## Exercise goal
Each line from the beginning of the data below through the line containing "Zr3TiZn8 (R3m), relaxed" should be repeated exactly, please.

====== Source material ======

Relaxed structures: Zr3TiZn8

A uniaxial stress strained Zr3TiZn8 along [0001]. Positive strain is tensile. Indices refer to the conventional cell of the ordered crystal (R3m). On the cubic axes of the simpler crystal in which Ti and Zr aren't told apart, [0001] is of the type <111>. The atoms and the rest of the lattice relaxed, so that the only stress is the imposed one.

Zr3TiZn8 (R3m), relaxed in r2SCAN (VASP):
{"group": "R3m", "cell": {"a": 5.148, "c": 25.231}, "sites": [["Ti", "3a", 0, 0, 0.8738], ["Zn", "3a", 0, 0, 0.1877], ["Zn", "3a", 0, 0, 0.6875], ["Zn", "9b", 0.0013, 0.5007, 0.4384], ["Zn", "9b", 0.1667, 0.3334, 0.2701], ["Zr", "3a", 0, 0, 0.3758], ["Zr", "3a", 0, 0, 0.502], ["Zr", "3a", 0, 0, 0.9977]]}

======

## The answer
Relaxed structures: Zr3TiZn8

A uniaxial stress strained Zr3TiZn8 along [0001]. Positive strain is tensile. Indices refer to the conventional cell of the ordered crystal (R3m). On the cubic axes of the simpler crystal in which Ti and Zr aren't told apart, [0001] is of the type <111>. The atoms and the rest of the lattice relaxed, so that the only stress is the imposed one.

Zr3TiZn8 (R3m), relaxed in r2SCAN (VASP):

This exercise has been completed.